### Prompt
Your answer must contain each line of the data, copied exactly.
◇ ◇ ◇ ◇
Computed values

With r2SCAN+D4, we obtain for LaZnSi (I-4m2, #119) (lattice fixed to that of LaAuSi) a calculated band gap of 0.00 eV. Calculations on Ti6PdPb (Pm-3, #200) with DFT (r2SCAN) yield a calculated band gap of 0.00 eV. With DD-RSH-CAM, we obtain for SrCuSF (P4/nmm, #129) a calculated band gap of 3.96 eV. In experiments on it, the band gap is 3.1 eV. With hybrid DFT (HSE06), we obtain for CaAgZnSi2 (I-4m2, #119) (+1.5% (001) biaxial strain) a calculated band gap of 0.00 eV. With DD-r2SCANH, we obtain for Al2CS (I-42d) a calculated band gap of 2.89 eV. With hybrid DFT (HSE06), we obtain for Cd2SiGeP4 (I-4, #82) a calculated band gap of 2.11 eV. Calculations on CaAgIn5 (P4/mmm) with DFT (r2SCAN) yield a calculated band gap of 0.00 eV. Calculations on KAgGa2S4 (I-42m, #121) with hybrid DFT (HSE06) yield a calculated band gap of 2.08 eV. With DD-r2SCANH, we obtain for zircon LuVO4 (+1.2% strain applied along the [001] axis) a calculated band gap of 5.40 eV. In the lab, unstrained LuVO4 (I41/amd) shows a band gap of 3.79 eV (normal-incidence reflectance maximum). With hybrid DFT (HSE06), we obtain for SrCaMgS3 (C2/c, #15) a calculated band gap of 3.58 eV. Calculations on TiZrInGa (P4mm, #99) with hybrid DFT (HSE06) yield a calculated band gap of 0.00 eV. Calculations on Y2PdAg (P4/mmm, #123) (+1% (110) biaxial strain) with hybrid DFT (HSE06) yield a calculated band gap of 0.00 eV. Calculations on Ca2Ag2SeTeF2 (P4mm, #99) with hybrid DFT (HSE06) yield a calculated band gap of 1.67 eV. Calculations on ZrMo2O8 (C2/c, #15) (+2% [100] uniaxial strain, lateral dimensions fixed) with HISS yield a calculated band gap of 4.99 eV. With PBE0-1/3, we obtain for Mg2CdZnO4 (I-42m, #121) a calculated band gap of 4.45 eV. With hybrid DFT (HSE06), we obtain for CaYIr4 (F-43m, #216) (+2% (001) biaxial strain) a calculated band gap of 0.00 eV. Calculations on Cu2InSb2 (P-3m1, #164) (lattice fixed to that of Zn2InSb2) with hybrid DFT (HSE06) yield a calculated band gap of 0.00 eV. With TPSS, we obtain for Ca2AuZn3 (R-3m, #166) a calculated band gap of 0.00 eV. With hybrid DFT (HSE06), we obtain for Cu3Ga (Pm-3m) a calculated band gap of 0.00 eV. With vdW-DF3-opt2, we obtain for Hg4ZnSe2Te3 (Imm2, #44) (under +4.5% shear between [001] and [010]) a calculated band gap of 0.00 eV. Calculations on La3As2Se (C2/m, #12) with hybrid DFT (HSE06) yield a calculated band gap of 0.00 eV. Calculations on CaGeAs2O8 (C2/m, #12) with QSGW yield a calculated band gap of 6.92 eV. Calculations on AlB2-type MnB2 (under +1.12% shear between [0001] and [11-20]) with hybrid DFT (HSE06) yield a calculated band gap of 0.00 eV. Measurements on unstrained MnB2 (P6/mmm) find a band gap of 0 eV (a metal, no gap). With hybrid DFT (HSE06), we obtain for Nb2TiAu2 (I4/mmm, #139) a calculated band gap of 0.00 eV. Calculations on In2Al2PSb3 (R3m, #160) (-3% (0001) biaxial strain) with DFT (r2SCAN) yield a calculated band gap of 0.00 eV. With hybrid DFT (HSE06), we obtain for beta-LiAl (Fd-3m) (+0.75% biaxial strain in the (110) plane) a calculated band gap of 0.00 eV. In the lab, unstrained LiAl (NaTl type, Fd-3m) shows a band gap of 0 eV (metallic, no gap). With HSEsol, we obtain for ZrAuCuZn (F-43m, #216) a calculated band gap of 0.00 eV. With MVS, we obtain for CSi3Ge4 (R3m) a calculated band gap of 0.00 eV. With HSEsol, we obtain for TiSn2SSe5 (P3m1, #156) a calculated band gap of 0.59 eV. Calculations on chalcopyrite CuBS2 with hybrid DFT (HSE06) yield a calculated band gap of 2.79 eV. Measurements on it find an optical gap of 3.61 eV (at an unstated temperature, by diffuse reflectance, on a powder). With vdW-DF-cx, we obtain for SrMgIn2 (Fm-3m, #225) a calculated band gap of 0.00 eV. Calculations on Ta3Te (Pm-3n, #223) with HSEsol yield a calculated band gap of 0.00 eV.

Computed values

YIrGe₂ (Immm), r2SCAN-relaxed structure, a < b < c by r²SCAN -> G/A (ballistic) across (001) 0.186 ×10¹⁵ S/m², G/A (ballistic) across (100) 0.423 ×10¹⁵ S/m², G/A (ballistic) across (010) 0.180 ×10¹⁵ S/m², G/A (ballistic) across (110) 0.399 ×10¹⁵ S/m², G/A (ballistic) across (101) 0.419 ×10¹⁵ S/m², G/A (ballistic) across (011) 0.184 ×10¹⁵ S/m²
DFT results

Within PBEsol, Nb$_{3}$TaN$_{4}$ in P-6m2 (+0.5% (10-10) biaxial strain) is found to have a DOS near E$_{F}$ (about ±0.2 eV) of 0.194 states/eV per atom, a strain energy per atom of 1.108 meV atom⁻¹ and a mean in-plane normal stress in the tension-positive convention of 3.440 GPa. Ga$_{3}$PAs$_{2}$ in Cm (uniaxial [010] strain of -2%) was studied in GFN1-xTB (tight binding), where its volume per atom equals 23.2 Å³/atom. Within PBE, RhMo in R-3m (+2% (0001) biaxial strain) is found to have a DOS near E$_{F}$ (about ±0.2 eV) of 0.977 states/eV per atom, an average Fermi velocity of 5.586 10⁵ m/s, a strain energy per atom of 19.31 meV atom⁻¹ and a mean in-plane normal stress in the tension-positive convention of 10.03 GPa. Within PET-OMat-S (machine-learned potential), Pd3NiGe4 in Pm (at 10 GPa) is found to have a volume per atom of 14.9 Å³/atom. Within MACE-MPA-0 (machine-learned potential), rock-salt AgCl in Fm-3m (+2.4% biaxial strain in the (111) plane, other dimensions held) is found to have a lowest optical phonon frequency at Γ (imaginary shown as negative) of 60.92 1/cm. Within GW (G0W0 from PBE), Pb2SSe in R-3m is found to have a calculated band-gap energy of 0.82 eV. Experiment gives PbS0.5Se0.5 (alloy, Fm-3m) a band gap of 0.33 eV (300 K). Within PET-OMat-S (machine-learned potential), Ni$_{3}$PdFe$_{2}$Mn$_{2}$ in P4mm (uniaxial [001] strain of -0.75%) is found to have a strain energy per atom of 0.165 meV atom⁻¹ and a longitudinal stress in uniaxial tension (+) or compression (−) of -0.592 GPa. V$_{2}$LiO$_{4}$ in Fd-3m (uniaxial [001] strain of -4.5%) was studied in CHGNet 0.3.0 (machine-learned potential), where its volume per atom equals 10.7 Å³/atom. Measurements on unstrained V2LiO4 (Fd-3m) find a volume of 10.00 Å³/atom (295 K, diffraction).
◇ ◇ ◇ ◇
### Expected output
Computed values

With r2SCAN+D4, we obtain for LaZnSi (I-4m2, #119) (lattice fixed to that of LaAuSi) a calculated band gap of 0.00 eV. Calculations on Ti6PdPb (Pm-3, #200) with DFT (r2SCAN) yield a calculated band gap of 0.00 eV. With DD-RSH-CAM, we obtain for SrCuSF (P4/nmm, #129) a calculated band gap of 3.96 eV. In experiments on it, the band gap is 3.1 eV. With hybrid DFT (HSE06), we obtain for CaAgZnSi2 (I-4m2, #119) (+1.5% (001) biaxial strain) a calculated band gap of 0.00 eV. With DD-r2SCANH, we obtain for Al2CS (I-42d) a calculated band gap of 2.89 eV. With hybrid DFT (HSE06), we obtain for Cd2SiGeP4 (I-4, #82) a calculated band gap of 2.11 eV. Calculations on CaAgIn5 (P4/mmm) with DFT (r2SCAN) yield a calculated band gap of 0.00 eV. Calculations on KAgGa2S4 (I-42m, #121) with hybrid DFT (HSE06) yield a calculated band gap of 2.08 eV. With DD-r2SCANH, we obtain for zircon LuVO4 (+1.2% strain applied along the [001] axis) a calculated band gap of 5.40 eV. In the lab, unstrained LuVO4 (I41/amd) shows a band gap of 3.79 eV (normal-incidence reflectance maximum). With hybrid DFT (HSE06), we obtain for SrCaMgS3 (C2/c, #15) a calculated band gap of 3.58 eV. Calculations on TiZrInGa (P4mm, #99) with hybrid DFT (HSE06) yield a calculated band gap of 0.00 eV. Calculations on Y2PdAg (P4/mmm, #123) (+1% (110) biaxial strain) with hybrid DFT (HSE06) yield a calculated band gap of 0.00 eV. Calculations on Ca2Ag2SeTeF2 (P4mm, #99) with hybrid DFT (HSE06) yield a calculated band gap of 1.67 eV. Calculations on ZrMo2O8 (C2/c, #15) (+2% [100] uniaxial strain, lateral dimensions fixed) with HISS yield a calculated band gap of 4.99 eV. With PBE0-1/3, we obtain for Mg2CdZnO4 (I-42m, #121) a calculated band gap of 4.45 eV. With hybrid DFT (HSE06), we obtain for CaYIr4 (F-43m, #216) (+2% (001) biaxial strain) a calculated band gap of 0.00 eV. Calculations on Cu2InSb2 (P-3m1, #164) (lattice fixed to that of Zn2InSb2) with hybrid DFT (HSE06) yield a calculated band gap of 0.00 eV. With TPSS, we obtain for Ca2AuZn3 (R-3m, #166) a calculated band gap of 0.00 eV. With hybrid DFT (HSE06), we obtain for Cu3Ga (Pm-3m) a calculated band gap of 0.00 eV. With vdW-DF3-opt2, we obtain for Hg4ZnSe2Te3 (Imm2, #44) (under +4.5% shear between [001] and [010]) a calculated band gap of 0.00 eV. Calculations on La3As2Se (C2/m, #12) with hybrid DFT (HSE06) yield a calculated band gap of 0.00 eV. Calculations on CaGeAs2O8 (C2/m, #12) with QSGW yield a calculated band gap of 6.92 eV. Calculations on AlB2-type MnB2 (under +1.12% shear between [0001] and [11-20]) with hybrid DFT (HSE06) yield a calculated band gap of 0.00 eV. Measurements on unstrained MnB2 (P6/mmm) find a band gap of 0 eV (a metal, no gap). With hybrid DFT (HSE06), we obtain for Nb2TiAu2 (I4/mmm, #139) a calculated band gap of 0.00 eV. Calculations on In2Al2PSb3 (R3m, #160) (-3% (0001) biaxial strain) with DFT (r2SCAN) yield a calculated band gap of 0.00 eV. With hybrid DFT (HSE06), we obtain for beta-LiAl (Fd-3m) (+0.75% biaxial strain in the (110) plane) a calculated band gap of 0.00 eV. In the lab, unstrained LiAl (NaTl type, Fd-3m) shows a band gap of 0 eV (metallic, no gap). With HSEsol, we obtain for ZrAuCuZn (F-43m, #216) a calculated band gap of 0.00 eV. With MVS, we obtain for CSi3Ge4 (R3m) a calculated band gap of 0.00 eV. With HSEsol, we obtain for TiSn2SSe5 (P3m1, #156) a calculated band gap of 0.59 eV. Calculations on chalcopyrite CuBS2 with hybrid DFT (HSE06) yield a calculated band gap of 2.79 eV. Measurements on it find an optical gap of 3.61 eV (at an unstated temperature, by diffuse reflectance, on a powder). With vdW-DF-cx, we obtain for SrMgIn2 (Fm-3m, #225) a calculated band gap of 0.00 eV. Calculations on Ta3Te (Pm-3n, #223) with HSEsol yield a calculated band gap of 0.00 eV.

Computed values

YIrGe₂ (Immm), r2SCAN-relaxed structure, a < b < c by r²SCAN -> G/A (ballistic) across (001) 0.186 ×10¹⁵ S/m², G/A (ballistic) across (100) 0.423 ×10¹⁵ S/m², G/A (ballistic) across (010) 0.180 ×10¹⁵ S/m², G/A (ballistic) across (110) 0.399 ×10¹⁵ S/m², G/A (ballistic) across (101) 0.419 ×10¹⁵ S/m², G/A (ballistic) across (011) 0.184 ×10¹⁵ S/m²
DFT results

Within PBEsol, Nb$_{3}$TaN$_{4}$ in P-6m2 (+0.5% (10-10) biaxial strain) is found to have a DOS near E$_{F}$ (about ±0.2 eV) of 0.194 states/eV per atom, a strain energy per atom of 1.108 meV atom⁻¹ and a mean in-plane normal stress in the tension-positive convention of 3.440 GPa. Ga$_{3}$PAs$_{2}$ in Cm (uniaxial [010] strain of -2%) was studied in GFN1-xTB (tight binding), where its volume per atom equals 23.2 Å³/atom. Within PBE, RhMo in R-3m (+2% (0001) biaxial strain) is found to have a DOS near E$_{F}$ (about ±0.2 eV) of 0.977 states/eV per atom, an average Fermi velocity of 5.586 10⁵ m/s, a strain energy per atom of 19.31 meV atom⁻¹ and a mean in-plane normal stress in the tension-positive convention of 10.03 GPa. Within PET-OMat-S (machine-learned potential), Pd3NiGe4 in Pm (at 10 GPa) is found to have a volume per atom of 14.9 Å³/atom. Within MACE-MPA-0 (machine-learned potential), rock-salt AgCl in Fm-3m (+2.4% biaxial strain in the (111) plane, other dimensions held) is found to have a lowest optical phonon frequency at Γ (imaginary shown as negative) of 60.92 1/cm. Within GW (G0W0 from PBE), Pb2SSe in R-3m is found to have a calculated band-gap energy of 0.82 eV. Experiment gives PbS0.5Se0.5 (alloy, Fm-3m) a band gap of 0.33 eV (300 K). Within PET-OMat-S (machine-learned potential), Ni$_{3}$PdFe$_{2}$Mn$_{2}$ in P4mm (uniaxial [001] strain of -0.75%) is found to have a strain energy per atom of 0.165 meV atom⁻¹ and a longitudinal stress in uniaxial tension (+) or compression (−) of -0.592 GPa. V$_{2}$LiO$_{4}$ in Fd-3m (uniaxial [001] strain of -4.5%) was studied in CHGNet 0.3.0 (machine-learned potential), where its volume per atom equals 10.7 Å³/atom. Measurements on unstrained V2LiO4 (Fd-3m) find a volume of 10.00 Å³/atom (295 K, diffraction).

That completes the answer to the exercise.